PRO-REGIME PARTIES LEAD VOTE IN REBEL KARABAKH
Agence France Presse
May 24, 2010 Monday 2:00 PM GMT
Two parties close to the separatist leadership of Nagorny Karabakh,
a rebel region of Azerbaijan, have come out ahead in parliamentary
elections, according to preliminary results on Monday.
Azerbaijan denounced the election in the rebel region, which has been
controlled by ethnic Armenians since it broke free of Baku’s control
after a fierce war in the early 1990s that killed 30,000 people.
Armenia and Azerbaijan remain officially at war over Karabakh, and
the dispute is a major source of tension in the South Caucasus region
wedged between Iran, Russia and Turkey.
No country — not even Armenia — officially recognises Karabakh as
an independent state.
All of the parties that took part in Sunday’s election oppose
reunification with Azerbaijan.
“With more than half the ballots counted, Prime Minister Ara
Harutiunian’s Free Fatherland party was winning with 46.4 percent and
the Democratic Party of Artsakh with 28.6 percent,” Mikael Hajian,
a spokesman for Karabakh’s central elections commission, told AFP.

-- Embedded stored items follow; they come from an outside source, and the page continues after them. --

C15 LaNi₂
functional: r²SCAN
plasma energy in r2SCAN: 3.68 eV
resistivity at 300 K of a square wire 8 nm wide in r2SCAN: 41.9 μΩ cm
phonon-limited resistivity at 77 K by Ziman's formula: 6.69 μΩ cm
Drude lifetime of the electrons at 300 K in r2SCAN: 11.2 fs
rise of the phonon-limited resistivity with temperature at 300 K in r2SCAN: 0.345 % per K
ratio of the highest to the lowest resistivity by direction in r2SCAN: 1.00

La4Ni3Ir (Pmm2)
functional: r²SCAN
plasma energy in r2SCAN: 4.22 eV
resistivity at 300 K of a square wire 8 nm wide in r2SCAN: 41.9 μΩ cm
phonon-limited resistivity at 77 K by Ziman's formula: 9.66 μΩ cm
Drude lifetime of the electrons at 300 K in r2SCAN: 6.3 fs
rise of the phonon-limited resistivity with temperature at 300 K in r2SCAN: 0.340 % per K
ratio of the highest to the lowest resistivity by direction in r2SCAN: 2.34

Hf₂Ge (No. 140)
functional: r²SCAN
plasma energy in r2SCAN: 3.82 eV
resistivity at 300 K of a square wire 8 nm wide in r2SCAN: 20.2 μΩ cm
phonon-limited resistivity at 77 K by Ziman's formula in r2SCAN: 3.94 μΩ cm
Drude lifetime of the electrons at 300 K in r2SCAN: 14.6 fs
rise of the phonon-limited resistivity with temperature at 300 K in r2SCAN: 0.355 % per K
ratio of the highest to the lowest resistivity by direction in r2SCAN: 2.61

AcIr2Sn2 (P4/nmm)
functional: r²SCAN
plasma energy in r2SCAN: 3.68 eV
resistivity at 300 K of a square wire 8 nm wide in r2SCAN: 47.3 μΩ cm
phonon-limited resistivity at 77 K by Ziman's formula in r2SCAN: 9.57 μΩ cm
Drude lifetime of the electrons at 300 K in r2SCAN: 8.1 fs
rise of the phonon-limited resistivity with temperature at 300 K in r2SCAN: 0.343 % per K
ratio of the highest to the lowest resistivity by direction in r2SCAN: 3.82

ScGa₂ (No. 65)
functional: r²SCAN
plasma energy in r2SCAN: 4.90 eV
resistivity at 300 K of a square wire 8 nm wide in r2SCAN: 31.1 μΩ cm
phonon-limited resistivity at 77 K by Ziman's formula: 3.62 μΩ cm
Drude lifetime of the electrons at 300 K in r2SCAN: 9.4 fs
rise of the phonon-limited resistivity with temperature at 300 K in r2SCAN: 0.361 % per K
ratio of the highest to the lowest resistivity by direction in r2SCAN: 1.53

Ti₅VC₅ (No. 12)
functional: r²SCAN
plasma energy in r2SCAN: 3.27 eV
resistivity at 300 K of a square wire 8 nm wide in r2SCAN: 49.0 μΩ cm
phonon-limited resistivity at 77 K by Ziman's formula in r2SCAN: 1.95 μΩ cm
Drude lifetime of the electrons at 300 K in r2SCAN: 13.9 fs
rise of the phonon-limited resistivity with temperature at 300 K in r2SCAN: 0.493 % per K
ratio of the highest to the lowest resistivity by direction in r2SCAN: 1.26

Ti₂Nb₂C₃ (No. 12)
functional: r²SCAN
plasma energy in r2SCAN: 3.25 eV
resistivity at 300 K of a square wire 8 nm wide in r2SCAN: 33.7 μΩ cm
phonon-limited resistivity at 77 K by Ziman's formula in r2SCAN: 2.26 μΩ cm
Drude lifetime of the electrons at 300 K: 16.7 fs
rise of the phonon-limited resistivity with temperature at 300 K in r2SCAN: 0.460 % per K
ratio of the highest to the lowest resistivity by direction in r2SCAN: 1.94

antiperovskite La₃PbC
functional: r²SCAN
plasma energy in r2SCAN: 2.95 eV
resistivity at 300 K of a square wire 8 nm wide in r2SCAN: 121.1 μΩ cm
phonon-limited resistivity at 77 K by Ziman's formula: 17.80 μΩ cm
Drude lifetime of the electrons at 300 K in r2SCAN: 5.7 fs
rise of the phonon-limited resistivity with temperature at 300 K in r2SCAN: 0.362 % per K
ratio of the highest to the lowest resistivity by direction in r2SCAN: 1.00

CaHg2 (P6/mmm)
functional: the bands' velocities (r2SCAN, with PBEsol's spin-orbit correction)
plasma energy in r2SCAN: 4.87 eV

La₄PtIn₁₂ (No. 229)
functional: r²SCAN
plasma energy in r2SCAN: 3.07 eV
resistivity at 300 K of a square wire 8 nm wide in r2SCAN: 65.7 μΩ cm
phonon-limited resistivity at 77 K by Ziman's formula in r2SCAN: 6.48 μΩ cm
Drude lifetime of the electrons at 300 K: 16.6 fs
rise of the phonon-limited resistivity with temperature at 300 K in r2SCAN: 0.345 % per K
ratio of the highest to the lowest resistivity by direction in r2SCAN: 1.00

NdIr₂Si₂ (No. 129)
functional: r²SCAN
plasma energy in r2SCAN: 4.16 eV
resistivity at 300 K of a square wire 8 nm wide in r2SCAN: 41.7 μΩ cm
phonon-limited resistivity at 77 K by Ziman's formula in r2SCAN: 7.03 μΩ cm
Drude lifetime of the electrons at 300 K in r2SCAN: 7.0 fs
rise of the phonon-limited resistivity with temperature at 300 K in r2SCAN: 0.365 % per K
ratio of the highest to the lowest resistivity by direction in r2SCAN: 3.72

Er₂CuGa (No. 123)
functional: r²SCAN
plasma energy in r2SCAN: 4.20 eV
resistivity at 300 K of a square wire 8 nm wide in r2SCAN: 44.8 μΩ cm
phonon-limited resistivity at 77 K by Ziman's formula in r2SCAN: 7.64 μΩ cm
Drude lifetime of the electrons at 300 K in r2SCAN: 7.5 fs
rise of the phonon-limited resistivity with temperature at 300 K in r2SCAN: 0.345 % per K
ratio of the highest to the lowest resistivity by direction in r2SCAN: 1.17

ScCuSi (Pnma)
functional: r²SCAN
plasma energy in r2SCAN: 2.09 eV
resistivity at 300 K of a square wire 8 nm wide in r2SCAN: 71.9 μΩ cm
phonon-limited resistivity at 77 K by Ziman's formula: 5.64 μΩ cm
Drude lifetime of the electrons at 300 K in r2SCAN: 22.6 fs
rise of the phonon-limited resistivity with temperature at 300 K in r2SCAN: 0.392 % per K
ratio of the highest to the lowest resistivity by direction in r2SCAN: 2.21

Y₃BiSe₂ (No. 164)
functional: r²SCAN
plasma energy in r2SCAN: 3.50 eV
resistivity at 300 K of a square wire 8 nm wide in r2SCAN: 71.8 μΩ cm
phonon-limited resistivity at 77 K by Ziman's formula in r2SCAN: 11.22 μΩ cm
Drude lifetime of the electrons at 300 K in r2SCAN: 6.9 fs
rise of the phonon-limited resistivity with temperature at 300 K in r2SCAN: 0.348 % per K
ratio of the highest to the lowest resistivity by direction: 1.60

La₃Bi₂Te (No. 71)
functional: r²SCAN
plasma energy in r2SCAN: 3.25 eV
resistivity at 300 K of a square wire 8 nm wide in r2SCAN: 48.4 μΩ cm
phonon-limited resistivity at 77 K by Ziman's formula: 5.35 μΩ cm
Drude lifetime of the electrons at 300 K in r2SCAN: 17.3 fs
rise of the phonon-limited resistivity with temperature at 300 K in r2SCAN: 0.346 % per K
ratio of the highest to the lowest resistivity by direction in r2SCAN: 1.06

LaPd2Al2 (P4/nmm)
functional: r²SCAN
plasma energy in r2SCAN: 4.31 eV
resistivity at 300 K of a square wire 8 nm wide in r2SCAN: 51.7 μΩ cm
phonon-limited resistivity at 77 K by Ziman's formula in r2SCAN: 10.69 μΩ cm
Drude lifetime of the electrons at 300 K in r2SCAN: 5.0 fs
rise of the phonon-limited resistivity with temperature at 300 K: 0.350 % per K
ratio of the highest to the lowest resistivity by direction in r2SCAN: 3.02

Two other parties running for the 33 seats in the region’s tiny
legislature, Dashnaktsutyun and the Communists, got 20.2 and 4.8
percent, respectively. The parties need to clear a 6 percent threshold
to enter parliament.
Armenian Foreign Minister Edvard Nalbandian said in a statement that
the vote was further proof of Karabakh’s “determination to live in
freedom and independence”.
Azerbaijan, which has vowed to return Karabakh under its control,
called the elections illegitimate and pointed out that ethnic Azeris
forced to flee the region had not participated in the vote.
“The elections cannot be considered legitimate until an agreement on
Karabakh’s status is reached between Armenia and Azerbaijan and…
until Karabakh’s Azeri community is given the possibility of
participating in the vote,” Ali Gasanov, a senior official in the
Azerbaijani presidency, told journalists.
More than one million people on both sides were forced to flee their
homes as a result of the Karabakh conflict, which ended with a truce
in 1994 though tensions remain and fatal shootings along the ceasefire
line are common.
EU foreign affairs chief Catherine Ashton said last week that the
European Union did not recognise the election in Karabakh and called
for a negotiated end to the long-running conflict.